#### ACTIVITY
According to the article on the Dutch "smart highway," what will the temperature-sensitive paints on the roadway display in below-freezing weather?

#### DOCUMENT EXTRACT

· · · · · · ·

Innovative 'Smart Highway' Glows in the Dark

smart-highway
The Dutch "smart highway" will have features like glowing ice crystals to warn drivers of icy conditions. (Image credit: Screengrab from Telegraph.co.uk)

From the country that gave the world wooden shoes comes a much slicker way to travel: A Dutch design firm is creating a "smart highway" that glows in the dark, charges electric vehicles and displays weather and road conditions on its illuminated surface.

As eco-friendly as it is innovative, the first stretch of this experimental highway will be built in mid-2013 in the Netherlands. Daan Roosegaarde, founder of design lab Studio Roosegaarde, expects the road to be "the Route 66 of the future," according to Popular Science.

The highway will feature lane dividers made from photoluminescent paint that recharges during daylight, then glows throughout the night. And temperature-sensitive paints on the roadway will display ice crystals in below-freezing weather to warn drivers of possible icy conditions, according to Wired.

Some of the designers' other ideas remain in the conceptual stage, however, and will be implemented over the next five years as more "smart highways" are constructed, according to Wired.

In one example of the roadway's innovations, the designers will save energy by creating lights that shine only when cars are on the road and switch off when there's no traffic, according to the Telegraph. Other electricity-saving ideas include roadside "pinwheel lights" that are powered by the wind created when a fast-moving car drives past them.

Perhaps the most futuristic concept devised by Studio Roosegaarde is the "induction priority lane," reserved exclusively for the use of electric cars. Magnetic fields under the road's surface would charge an electric car "the same as charging your electric toothbrush," EminaSendijarevic of Studio Roosegaarde told Popular Science.

The road design, which has attracted inquiries from India, the United Kingdom and other countries, was born partly out of frustration with the slow pace of infrastructure improvements.

· · · · · · ·

#### DATASET EXTRACT
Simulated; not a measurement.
{"formula": "La4Bi3N2", "space_group": "C2/m", "property": "plasma frequency and Fermi velocity", "method": {"name": "r²SCAN+rVV10", "program": "The DFT code and BoltzTraP2 26.3.1", "known_error": "In our tests on 28 metals, its plasma frequencies missed the measured ones by 13% in the median and were mostly too high, most of all in the magnets Fe and FeSn, at 1.7 and 2.6 times the measured."}, "notes": ["BoltzTraP2 interpolated the bands from 614 irreducible k-points. The sums over the Fermi surface are at 300 K, without spin–orbit coupling. The plasma frequency is Drude's, unscreened. All electrons are taken to have one mean free path λ, which isn't calculated. Correlations that make electrons heavier are left out."], "values": {"plasma_frequency_eV": 2.02, "rms_fermi_velocity_1e5_m_per_s": 3.12, "resistivity_times_mean_free_path_1e-16_ohm_m2": 45.0, "lowest_plasma_frequency_eV": 0.96, "highest_plasma_frequency_eV": 2.95, "resistivity_times_mean_free_path_along_best_axis_1e-16_ohm_m2": 25.3, "resistivity_times_mean_free_path_along_worst_axis_1e-16_ohm_m2": 111}, "structure": {"cell": {"a": 14.997, "b": 4.288, "c": 10.322, "beta": 124.69}, "sites": [["La", "4i", 0.1259, 0, 0.3984], ["La", "4i", 0.3042, 0, 0.8463], ["Bi", "2a", 0, 0, 0], ["Bi", "4i", 0.4156, 0, 0.3256], ["N", "4i", 0.3024, 0, 0.6374]], "relaxed_in": "r²SCAN+rVV10", "starting_structure": "a calculated one from the Alexandria database"}, "ground_state": {"method": "r²SCAN+rVV10", "program": "dft", "energy_above_hull_meV_per_atom": 109, "magnetic_order": "none"}, "notes_on_the_results": {"notes": ["The plasma frequency is 2.95 eV along b, 1.61 at 9° from the normal to the bc plane and 0.96 at 9° from c, with a root mean square of 2.02. On their own k-mesh, these sums have 0.49 states per eV and atom at the Fermi level.", "The resistivity times λ is 25.3 × 10⁻¹⁶ Ω m² along b, 55.3 at 7° from the normal to the bc plane and 111 at 7° from c, with a harmonic mean of 45.0."]}, "run_times": {"this_property": ["r²SCAN+rVV10 single point with band energies, 5 runs (9 atoms, 200 k-points): from 12 s (bands at 85 k-points) to 34 s (bands at 320 k-points) on 16 vCPUs, summing to 2.0 min.", "BoltzTraP2, band interpolation and Boltzmann transport, 3 runs (9 atoms, 5 bands): from 3 s (85 irreducible k-points) to 3 s (614 irreducible k-points) on 4 vCPUs (AMD EPYC), summing to 9 s.", "Together these used 32 vCPU-minutes."]}}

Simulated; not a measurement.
{"formula": "RbH", "space_group": "Fm-3m", "property": "relaxed structure and ground state", "method": {"name": "r²SCAN", "program": "VASP 6.6.1", "in_general": "The crystal is relaxed with density functional theory in VASP, a plane-wave PAW code, using r²SCAN, a meta-GGA functional, with spin. DFT starts from a learned potential's guess (PET-MAD or PET-OMat) where that lies near the starting structure, and from the starting structure too where the guess goes far. A few collinear magnetic orders are tried wherever a moment survives, and the relaxation keeps the starting symmetry unless such an order lowers it. All this is at 0 K, for perfectly ordered crystals, without zero-point energy, spin–orbit coupling, a Hubbard U or long-range dispersion forces. VASP gives the energies, forces and stresses, and our own optimiser moves the atoms and the cell, with the stress corrected for the finite cutoff."}, "structure": {"cell": {"a": 6.008}, "sites": [["Rb", "4a", 0, 0, 0], ["H", "4b", 0.5, 0.5, 0.5]], "relaxed_in": "r²SCAN", "starting_structure": "a measured one, of the deuterated compound, from the Crystallography Open Database", "before_relaxation": {"space_group": "Fm-3m", "cell": {"a": 6.026}, "sites": [["Rb", "4a", 0, 0, 0], ["H", "4b", 0.5, 0.5, 0.5]]}}, "values": {"volume_Å3_per_atom": 27.1, "density_g_per_cm3": 2.65, "formation_energy_eV_per_atom": -0.258, "cohesive_energy_eV_per_atom": 1.8, "band_gap_eV": 3.33, "least_direct_gap_eV": 3.33, "magnetic_order": "none"}, "measured": ["Measured at 298 K: a = 6.026 Å (Fahlquist et al., Journal of the American Chemical Society, 2011; COD 4106785). That crystal had deuterium in place of hydrogen. The relaxed volume is 0.9% smaller."], "notes_on_the_results": {"notes": ["Relaxed RbH: space group Fm-3m, 2 atoms in the primitive cell, 27.10 Å³ per atom, 2.65 g/cm³", "Neighbours: Rb has 6 H at 3.00 Å [RbH₆ octahedron]. H has 6 Rb at 3.00 Å.", "Formation energy: −0.258 eV per atom, from bcc Rb (space group Im-3m) and H₂ molecules.", "Cohesive energy: 1.80 eV per atom, from free atoms. The elements' own are Rb 0.75, H 2.33.", "Magnetism: no moments survive from a start with parallel spins.", "Band gap (r²SCAN): 3.33 eV, direct, at L."]}, "run_times": {"this_calculation": ["VASP, r²SCAN single point (2 atoms, 5×5×5 k-mesh, spin-polarised, light settings): 56 s on 4 vCPUs (AMD EPYC).", "The learned potential PET-OMat, finite-difference Hessian to precondition DFT's relaxation, 2 runs (2 atoms): 6 to 8 s each on 4 vCPUs (Intel Xeon).", "VASP, r²SCAN relaxation, 2 runs (2 atoms, 3 steps): 47 s (5×5×5 k-mesh) and 53 s (7×7×7 k-mesh) on 4 vCPUs (AMD EPYC).", "VASP, r²SCAN single point with band energies (2 atoms, 6×6×6 k-mesh, bands at 50 k-points): 29 s on 4 vCPUs (AMD EPYC).", "Together these used 13 vCPU-minutes."]}}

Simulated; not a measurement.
{"formula": "CaNiPt", "space_group": "Imma", "property": "surface energy and work function", "of": {"face": "(0 1 1)", "terminations": ["Pt, with Ca at 0.56 Å beneath it as cut", "Ca, with Ni2Pt at 1.62 Å beneath it as cut"]}, "method": {"name": "r²SCAN on a slab", "program": "dft", "known_error": "In our r²SCAN tests, work functions were 0.2 eV too low on average and up to 0.7 (37 faces of 16 crystals), and five elements' mean surface energies within 21% of measurement; compounds' are untested."}, "notes": ["The slab has no spin, so any moment that Ni would take up at the face is left out.", "The surface stress is rough: in our test on one face of a metal, it went from 0.8 to 1.9 N/m with the mesh and the thickness.", "The cut breaks 21.6 Ca–Pt (3.02 to 3.07 Å), 17.3 Ca–Ni (3.14 Å), 13.0 Ca–Ca (3.16 to 3.24 Å), 8.7 Ni–Pt (2.60 Å) and 4.3 Pt–Pt (2.72 Å) bonds per nm², for the two new faces together.", "The slab's two sides differ, so its energy and stress are their means, and any pair of numbers is in the order of the terminations.", "The slab is bare and stoichiometric. A learned potential (PET-OMat) chose its cut and starting positions, from which r²SCAN relaxed it, with its middle held. A reconstruction may have been missed, and no other thickness was tried.", "The values leave out spin–orbit coupling."], "values": {"mean_surface_energy_J_per_m2": 1.42, "work_function_eV": [3.52, 2.15], "mean_tensile_surface_stress_averaged_over_directions_N_per_m": 2.9, "outer_atoms_move_out_from_slab_middle_A": [{"Pt": -0.15}, {"Ca": -0.06}]}, "structure": {"cell": {"a": 5.086, "b": 5.436, "c": 7.281}, "sites": [["Ca", "4e", 0, 0.25, 0.6217], ["Ni", "4c", 0.25, 0.25, 0.25], ["Pt", "4a", 0, 0, 0]], "relaxed_in": "r²SCAN", "starting_structure": "a calculated one from the Open Quantum Materials Database", "slab": {"atoms": 24, "thickness_A": 17.4, "surface_cell": {"a": 5.09, "b": 5.21, "gamma": 60.8}}}, "ground_state": {"method": "r²SCAN", "program": "dft", "energy_above_hull_meV_per_atom": 0, "magnetic_order": "none"}, "notes_on_the_results": {"notes": ["Another cut of this face gives 1.38 J/m²."]}, "run_times": {"this_property": ["The learned potential PET-OMat, first guess at the structure, which DFT may not use (6 atoms): 15 s on 4 vCPUs (Intel Xeon).", "The learned potential PET-OMat, screening and relaxations of candidate slabs, 3 runs (at most 112 atoms): from 47 s (1 face) to 2.3 min (12 faces) on 16 vCPUs (AMD EPYC), summing to 3.9 min.", "r²SCAN relaxation in a fixed cell, 7 runs (cell with vacuum, 4 steps): from 37 s (24 atoms, 49 k-points) to 2.9 min (48 atoms, 28 k-points) on 16 vCPUs, summing to 13 min.", "r²SCAN single point, 12 runs: from 28 s (12 atoms, 1,188 k-points) to 3.4 min (48 atoms, 66 k-points, cell with vacuum) on 16 vCPUs, summing to 15 min.", "r²SCAN single point, 2 runs (6 atoms): 61 s (1,936 k-points) and 97 s (1,815 k-points) on 4 vCPUs (Intel Xeon).", "Together these used 8.8 vCPU-hours.", "These runs were for 7 cuts of its faces together."]}}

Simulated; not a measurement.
{"formula": "C4H9B5La2O15", "space_group": "Cc", "property": "Bader charges", "method": {"name": "r²SCAN+rVV10, with Bader's analysis of the density", "program": "our DFT code", "known_error": "In our tests on over 100 crystals, our DFT code's and VASP's mean charges of an element differed by 0.01 e in the median, and by about 0.3 e at most, in perchlorates, where our DFT code's match a calculation with all the electrons."}, "notes": ["Sites are numbered by element in the order of the structure's list, and are given only where an element's atoms differ by 0.05 e or more.", "A Bader charge is not an oxidation state: in a salt it's usually smaller, and in an alloy it also counts how the atoms share the space.", "Our own script averages the atoms' charges, and gives any maximum of the density on a bond between two like atoms of a non-metal or metalloid to those atoms.", "The remaining notes are on the crystal's structure and ground state.", "The gap in r²SCAN+rVV10 is typically 20 to 30% too narrow, by our tests."], "values": {"mean_charges_e": {"La": 2.31, "H": 0.25, "B": 2.43, "C": 0.82, "O": -1.49}, "charges_of_unlike_sites_e": {"H1": 0.07, "H2": 0.05, "H3": 0.07, "H4": 0.61, "H5": 0.63, "H6": 0.65, "H7": 0.08, "H8": 0.03, "H9": 0.07, "C1": -0.04, "C2": 1.67, "C3": 1.68, "C4": -0.05, "O1": -1.61, "O2": -1.62, "O3": -1.54, "O4": -1.62, "O5": -1.61, "O6": -1.3, "O7": -1.28, "O8": -1.31, "O9": -1.63, "O10": -1.24, "O11": -1.31, "O12": -1.6, "O13": -1.45, "O14": -1.61, "O15": -1.59}, "mean_basin_volumes_Å3": {"La": 18.2, "H": 5.1, "B": 1.3, "C": 7.9, "O": 14.7}}, "structure": {"cell": {"a": 10.651, "b": 19.96, "c": 6.47, "beta": 90.55}, "sites": [["La", "4a", 0.0085, 0.0686, -0.001], ["La", "4a", 0.2356, 0.2667, 0.3295], ["H", "4a", 0.0846, 0.4212, 0.0905], ["H", "4a", 0.1464, 0.5009, 0.0187], ["H", "4a", 0.202, 0.4272, 0.8986], ["H", "4a", 0.2769, 0.051, 0.4747], ["H", "4a", 0.3112, 0.0629, 0.7004], ["H", "4a", 0.39, 0.1493, 0.5185], ["H", "4a", 0.4632, 0.1692, 1.0644], ["H", "4a", 0.4708, 0.0901, 0.9317], ["H", "4a", 0.4613, 0.0932, 0.2047], ["B", "4a", -0.002, 0.2584, 0.0343], ["B", "4a", 0.0042, 0.1938, 0.6928], ["B", "4a", 0.0282, 0.0966, 0.455], ["B", "4a", 0.1767, 0.2725, 0.7978], ["B", "4a", 0.4097, 0.2999, 0.8442], ["C", "4a", 0.1684, 0.4482, 0.0444], ["C", "4a", 0.2726, 0.4419, 0.2002], ["C", "4a", 0.2904, 0.1145, 0.0512], ["C", "4a", 0.4311, 0.1175, 0.0611], ["O", "4a", 0.0016, 0.2458, 0.2533], ["O", "4a", 0.0447, 0.1241, 0.6496], ["O", "4a", 0.0803, 0.0392, 0.3904], ["O", "4a", 0.1113, 0.238, 0.6485], ["O", "4a", 0.1267, 0.2849, 0.9865], ["O", "4a", 0.2223, 0.1557, 0.1487], ["O", "4a", 0.2403, 0.0684, 0.9449], ["O", "4a", 0.2707, 0.3957, 0.3352], ["O", "4a", 0.2896, 0.295, 0.7328], ["O", "4a", 0.3449, 0.068, 0.561], ["O", "4a", 0.3634, 0.483, 0.1957], ["O", "4a", 0.3968, 0.2875, 0.0647], ["O", "4a", 0.4004, 0.1954, 0.4655], ["O", "4a", 0.4525, 0.3697, 0.8143], ["O", "4a", 0.4726, 0.3033, 0.4115]], "relaxed_in": "r²SCAN+rVV10", "starting_structure": "a measured one from the Crystallography Open Database"}, "ground_state": {"method": "r²SCAN+rVV10", "program": "our DFT code", "energy_above_hull_meV_per_atom": 41, "magnetic_order": "none"}, "run_times": {"this_property": ["Our DFT code, r²SCAN+rVV10 single point with Bader charges (70 atoms, 60 k-points): 93 s on 16 vCPUs (AMD EPYC)."]}}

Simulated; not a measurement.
{"formula": "Cr2Pd9Ag", "space_group": "P4/mmm", "property": "magnetic ground state among collinear orders", "method": {"name": "r²SCAN", "program": "dft", "known_error": "On metals of V to Ni other than oxides and halides in our tests, it told rightly whether a magnet has a net moment or is an antiferromagnet in 82 of 96, made strong magnets' net moments 14% too large on average, and gave moments to 13 of 22 that have no magnetic order. Its competing phases and elements may have used any of our builds. Put on one zero, their energies agreed within 0.13 meV per atom in nine of ten, but about one magnetic run in fifty ended in another state."}, "notes": ["The moments are spins alone, and a site's is that within a sphere whose radius is about 0.4 of its atom's shortest bond.", "r²SCAN puts the magnetic metals Cr, Fe and Co too low in energy beside many of their compounds, so one that has been made can seem unstable, most of all where that element is among its competing phases.", "Plain r²SCAN's moments in the antiferromagnetic metals that we tested were about right where the measured ones are large, but 1 to 2 μB too high where those are about 2 μB or less. Plain r²SCAN also gives moments, small or large, to many metals that have no magnetic order."], "caution": "Some of these results are doubtful; see the notes after them.", "values": {"magnetic_order": "antiferromagnetic", "kind_of_order_is_decided_in_this_method": true, "net_moment_μB_per_formula_unit": 0.0, "site_moments_μB": {"Cr": [3.36, -3.36]}, "list_of_orders": [{"order": "the ground state's order (spins opposed in all of the Cr–Cr pairs at 3.87 Å, all at 3.91 Å and all at 7.88 Å)", "energy_meV_per_magnetic_atom": -133}, {"order": "spins opposed in all of the Cr–Cr pairs at 3.87 Å, all at 3.91 Å and none at 7.88 Å", "energy_meV_per_magnetic_atom": -130}, {"order": "spins opposed in none of the Cr–Cr pairs at 3.87 Å, all at 3.91 Å and all at 7.88 Å", "energy_meV_per_magnetic_atom": -56}, {"order": "spins opposed in none of the Cr–Cr pairs at 3.87 Å, all at 3.91 Å and none at 7.88 Å", "energy_meV_per_magnetic_atom": -50}, {"order": "parallel spins", "energy_meV_per_magnetic_atom": 0}]}, "structure": {"cell": {"a": 3.915, "c": 11.725}, "sites": [["Cr", "2g", 0, 0, 0.3342], ["Pd", "1c", 0.5, 0.5, 0], ["Pd", "2e", 0, 0.5, 0.5], ["Pd", "2h", 0.5, 0.5, 0.3367], ["Pd", "4i", 0, 0.5, 0.1732], ["Ag", "1a", 0, 0, 0]], "relaxed_in": "r²SCAN", "starting_structure": "a calculated one from the Alexandria database"}, "ground_state": {"method": "r²SCAN", "program": "dft", "energy_above_hull_meV_per_atom": 5}, "notes_on_the_results": {"notes": ["By their coarse meshes of k-points, the list's energies can be several meV off.", "Spins are opposed in all of the Cr–Cr pairs at 3.89 Å and in all at 3.91 Å.", "This is the lowest state found from 12 collinear starts. The list's distances and energies, per Cr, are from rougher runs with fewer k-points, on the structure relaxed from parallel spins. With the two compared states relaxed and with the full k-points, this state lies 128 meV per Cr below parallel spins. The list leaves out further states, from −33 up."]}}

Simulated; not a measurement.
{"formula": "Ni2P5O15", "space_group": "P2/c", "property": "band gap", "method": {"name": "HSE06, without phonons or spin–orbit coupling", "program": "dft", "known_error": "In our tests HSE06 and r²SCAN disagreed on which magnets are half-metals, as on Co₂MnSi and Co₂FeSi, and we have no test of one spin's gap against measurement."}, "notes": ["HSE06 exaggerates a metal's splitting of the spins, and can make a half-metal of one that really has no such gap, or no moments.", "The calculation keeps the crystal's symmetry, so it could miss a gap that needs orbitals or charges to order, or atoms to pair.", "The remaining notes are on the crystal's structure and ground state.", "r²SCAN+U can choose the wrong magnetic order, or give one to a crystal that really has none."], "caution": "The crystal's structure or ground state is in some doubt; see the notes after the results.", "structure": {"cell": {"a": 5.211, "b": 7.986, "c": 13.278, "beta": 106.89}, "sites": [["Ni", "4g", 0.0722, 0.2017, 0.4697], ["P", "2e", 0, 0.4263, 0.25], ["P", "4g", 0.357, 0.325, 0.894], ["P", "4g", 0.4888, 0.0148, 0.1404], ["O", "2f", 0.5, 0.0951, 0.25], ["O", "4g", 0.0705, 0.3341, 0.1641], ["O", "4g", 0.1602, 0.3024, 0.9542], ["O", "4g", 0.1953, 0.0127, 0.584], ["O", "4g", 0.2477, 0.4507, 0.7985], ["O", "4g", 0.3572, 0.1216, 0.4113], ["O", "4g", 0.3618, 0.1585, 0.8259], ["O", "4g", 0.3599, 0.3685, 0.5487]], "relaxed_in": "r²SCAN+U (U = 2.4 eV on Ni)", "starting_structure": "a calculated one from the Alexandria database"}, "values": {"band_gap_eV": 0.0, "gap_of_one_spin_eV": 7.55, "sizes_of_the_largest_moments_within_atomic_spheres_μB": {"Ni": 1.96}}, "ground_state": {"method": "r²SCAN+U", "program": "dft", "energy_above_hull_meV_per_atom": 70, "band_gap_eV": 0.0, "magnetic_order": "ferromagnetic"}, "notes_on_the_results": {"notes": ["It is a half-metal in HSE06: the majority spin has a gap of 7.55 eV, with the Fermi level about 0.9 eV above the gap's lower edge.", "In r²SCAN+U it is a half-metal too.", "The remaining notes are on the crystal's structure and ground state.", "The ground state's Fermi level lies about 0.1 eV below a gap of about 3.7 eV, with 2 holes between them for every 44 atoms. A functional without exact exchange, or a high symmetry, can spread out a carrier that the real crystal traps.", "The crystal comes out as a metal with its U, which suits insulators: a U favours moments, and an order of charges or orbitals that would open a gap can be missed."]}, "run_times": {"this_property": ["HSE06 single point with band energies, 2 runs (44 atoms, 30 k-points, bands at 13 k-points, spin-polarised): 2.3 to 2.4 min each on 32 vCPUs (AMD EPYC).", "PBEsol+U single point, 2 runs (44 atoms, 6 k-points, spin-polarised): 19 s each on 4 vCPUs (AMD EPYC).", "PBEsol+U search for the lowest filling of the orbitals (44 atoms, 6 k-points, spin-polarised, light settings): 3.8 min on 4 vCPUs (AMD EPYC).", "Together these used 2.8 vCPU-hours."]}}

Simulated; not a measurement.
{"formula": "NiPdSi", "space_group": "P-62m", "property": "plasma frequency and Fermi velocity", "method": {"name": "r²SCAN", "program": "The DFT code and BoltzTraP2 26.3.1", "known_error": "In our tests on 28 metals, its plasma frequencies missed the measured ones by 13% in the median and were mostly too high, most of all in the magnets Fe and FeSn, at 1.7 and 2.6 times the measured."}, "notes": ["BoltzTraP2 interpolated the bands from 378 irreducible k-points. The sums over the Fermi surface are at 300 K, without spin–orbit coupling. The plasma frequency is Drude's, unscreened. All electrons are taken to have one mean free path λ, which isn't calculated. Correlations that make electrons heavier are left out.", "The remaining notes are on the crystal's structure and ground state.", "A real form can lie above another if it is made at high pressure or temperature. DFT can also misrank two forms, as r²SCAN puts rutile above anatase, and hcp Co above bcc."], "caution": "The crystal's structure or ground state is in some doubt; see the notes after the results.", "values": {"plasma_frequency_eV": 3.73, "rms_fermi_velocity_1e5_m_per_s": 5.35, "resistivity_times_mean_free_path_1e-16_ohm_m2": 19.4, "lowest_plasma_frequency_eV": 3.58, "highest_plasma_frequency_eV": 4.01, "resistivity_times_mean_free_path_along_best_axis_1e-16_ohm_m2": 16.0, "resistivity_times_mean_free_path_along_worst_axis_1e-16_ohm_m2": 21.7}, "structure": {"cell": {"a": 6.086, "c": 3.489}, "sites": [["Ni", "3f", 0.2529, 0, 0], ["Pd", "3g", 0.5996, 0, 0.5], ["Si", "1b", 0, 0, 0.5], ["Si", "2c", "1/3", "2/3", 0]], "relaxed_in": "r²SCAN", "starting_structure": "a calculated one from the Materials Project"}, "ground_state": {"method": "r²SCAN", "program": "dft", "energy_above_hull_meV_per_atom": 41, "magnetic_order": "none"}, "notes_on_the_results": {"notes": ["The plasma frequency is 3.58 eV in the ab plane and 4.01 along c, with a root mean square of 3.73.", "The resistivity times λ is 21.7 × 10⁻¹⁶ Ω m² in the ab plane and 16.0 along c, with a harmonic mean of 19.4.", "The remaining notes are on the crystal's structure and ground state.", "The crystal lies 41 meV per atom above another structure of this formula, one built by analogy with a form of NiPdGe, in space group P4/nmm."]}, "run_times": {"this_property": ["r²SCAN single point with band energies, 2 runs (9 atoms, 539 k-points): 17 s (bands at 70 k-points) and 24 s (bands at 160 k-points) on 4 vCPUs (AMD EPYC).", "r²SCAN single point with band energies, 3 runs (9 atoms, 539 k-points): from 14 s (bands at 320 k-points) to 25 s (bands at 378 k-points) on 16 vCPUs (AMD EPYC), summing to 57 s.", "BoltzTraP2, band interpolation and Boltzmann transport, 3 runs (9 atoms, 4 bands): from 3 s (70 irreducible k-points) to 4 s (378 irreducible k-points) on 4 vCPUs (AMD EPYC), summing to 10 s.", "Together these used 19 vCPU-minutes."]}}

· · · · · · ·

#### COMPLETED TASK
Ice crystals, to warn drivers of possible icy conditions.